WHAT IS NEEDED
Exact repetition is required: output every record in full.

ENTRIES PROVIDED

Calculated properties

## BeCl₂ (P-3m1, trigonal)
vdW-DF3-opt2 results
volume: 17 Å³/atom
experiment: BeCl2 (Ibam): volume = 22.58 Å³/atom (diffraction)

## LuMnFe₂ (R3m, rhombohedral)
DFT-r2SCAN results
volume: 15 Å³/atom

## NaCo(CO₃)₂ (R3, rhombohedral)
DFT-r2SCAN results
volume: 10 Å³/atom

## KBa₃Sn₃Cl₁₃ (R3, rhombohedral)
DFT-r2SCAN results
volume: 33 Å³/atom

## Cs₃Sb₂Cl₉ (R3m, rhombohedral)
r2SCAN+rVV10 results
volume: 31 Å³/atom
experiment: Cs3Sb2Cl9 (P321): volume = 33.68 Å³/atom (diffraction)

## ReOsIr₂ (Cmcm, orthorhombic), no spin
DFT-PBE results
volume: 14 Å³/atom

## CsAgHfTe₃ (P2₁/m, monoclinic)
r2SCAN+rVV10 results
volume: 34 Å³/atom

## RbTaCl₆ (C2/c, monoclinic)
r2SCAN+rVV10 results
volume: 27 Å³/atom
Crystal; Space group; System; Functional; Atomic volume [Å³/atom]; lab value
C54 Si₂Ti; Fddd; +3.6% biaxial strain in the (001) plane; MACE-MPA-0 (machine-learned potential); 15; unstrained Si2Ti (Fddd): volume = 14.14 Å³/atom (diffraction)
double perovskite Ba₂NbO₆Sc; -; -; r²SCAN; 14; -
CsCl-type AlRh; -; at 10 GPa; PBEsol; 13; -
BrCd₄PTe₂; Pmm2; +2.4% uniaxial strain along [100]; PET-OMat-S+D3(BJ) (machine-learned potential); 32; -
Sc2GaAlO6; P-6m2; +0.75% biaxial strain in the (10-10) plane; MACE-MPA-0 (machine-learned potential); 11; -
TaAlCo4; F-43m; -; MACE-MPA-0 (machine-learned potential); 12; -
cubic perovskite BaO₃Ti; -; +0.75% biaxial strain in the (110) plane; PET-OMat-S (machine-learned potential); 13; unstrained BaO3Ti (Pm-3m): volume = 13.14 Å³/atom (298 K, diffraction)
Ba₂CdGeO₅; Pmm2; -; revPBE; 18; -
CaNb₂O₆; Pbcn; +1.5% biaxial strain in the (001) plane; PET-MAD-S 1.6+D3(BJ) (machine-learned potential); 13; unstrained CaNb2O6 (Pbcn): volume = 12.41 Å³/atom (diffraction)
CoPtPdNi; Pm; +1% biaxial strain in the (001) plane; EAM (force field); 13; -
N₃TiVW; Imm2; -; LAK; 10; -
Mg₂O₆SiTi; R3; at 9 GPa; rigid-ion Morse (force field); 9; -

SOLUTION TO THE EXERCISE
Calculated properties

## BeCl₂ (P-3m1, trigonal)
vdW-DF3-opt2 results
volume: 17 Å³/atom
experiment: BeCl2 (Ibam): volume = 22.58 Å³/atom (diffraction)

## LuMnFe₂ (R3m, rhombohedral)
DFT-r2SCAN results
volume: 15 Å³/atom

## NaCo(CO₃)₂ (R3, rhombohedral)
DFT-r2SCAN results
volume: 10 Å³/atom

## KBa₃Sn₃Cl₁₃ (R3, rhombohedral)
DFT-r2SCAN results
volume: 33 Å³/atom

## Cs₃Sb₂Cl₉ (R3m, rhombohedral)
r2SCAN+rVV10 results
volume: 31 Å³/atom
experiment: Cs3Sb2Cl9 (P321): volume = 33.68 Å³/atom (diffraction)

## ReOsIr₂ (Cmcm, orthorhombic), no spin
DFT-PBE results
volume: 14 Å³/atom

## CsAgHfTe₃ (P2₁/m, monoclinic)
r2SCAN+rVV10 results
volume: 34 Å³/atom

## RbTaCl₆ (C2/c, monoclinic)
r2SCAN+rVV10 results
volume: 27 Å³/atom
Crystal; Space group; System; Functional; Atomic volume [Å³/atom]; lab value
C54 Si₂Ti; Fddd; +3.6% biaxial strain in the (001) plane; MACE-MPA-0 (machine-learned potential); 15; unstrained Si2Ti (Fddd): volume = 14.14 Å³/atom (diffraction)
double perovskite Ba₂NbO₆Sc; -; -; r²SCAN; 14; -
CsCl-type AlRh; -; at 10 GPa; PBEsol; 13; -
BrCd₄PTe₂; Pmm2; +2.4% uniaxial strain along [100]; PET-OMat-S+D3(BJ) (machine-learned potential); 32; -
Sc2GaAlO6; P-6m2; +0.75% biaxial strain in the (10-10) plane; MACE-MPA-0 (machine-learned potential); 11; -
TaAlCo4; F-43m; -; MACE-MPA-0 (machine-learned potential); 12; -
cubic perovskite BaO₃Ti; -; +0.75% biaxial strain in the (110) plane; PET-OMat-S (machine-learned potential); 13; unstrained BaO3Ti (Pm-3m): volume = 13.14 Å³/atom (298 K, diffraction)
Ba₂CdGeO₅; Pmm2; -; revPBE; 18; -
CaNb₂O₆; Pbcn; +1.5% biaxial strain in the (001) plane; PET-MAD-S 1.6+D3(BJ) (machine-learned potential); 13; unstrained CaNb2O6 (Pbcn): volume = 12.41 Å³/atom (diffraction)
CoPtPdNi; Pm; +1% biaxial strain in the (001) plane; EAM (force field); 13; -
N₃TiVW; Imm2; -; LAK; 10; -
Mg₂O₆SiTi; R3; at 9 GPa; rigid-ion Morse (force field); 9; -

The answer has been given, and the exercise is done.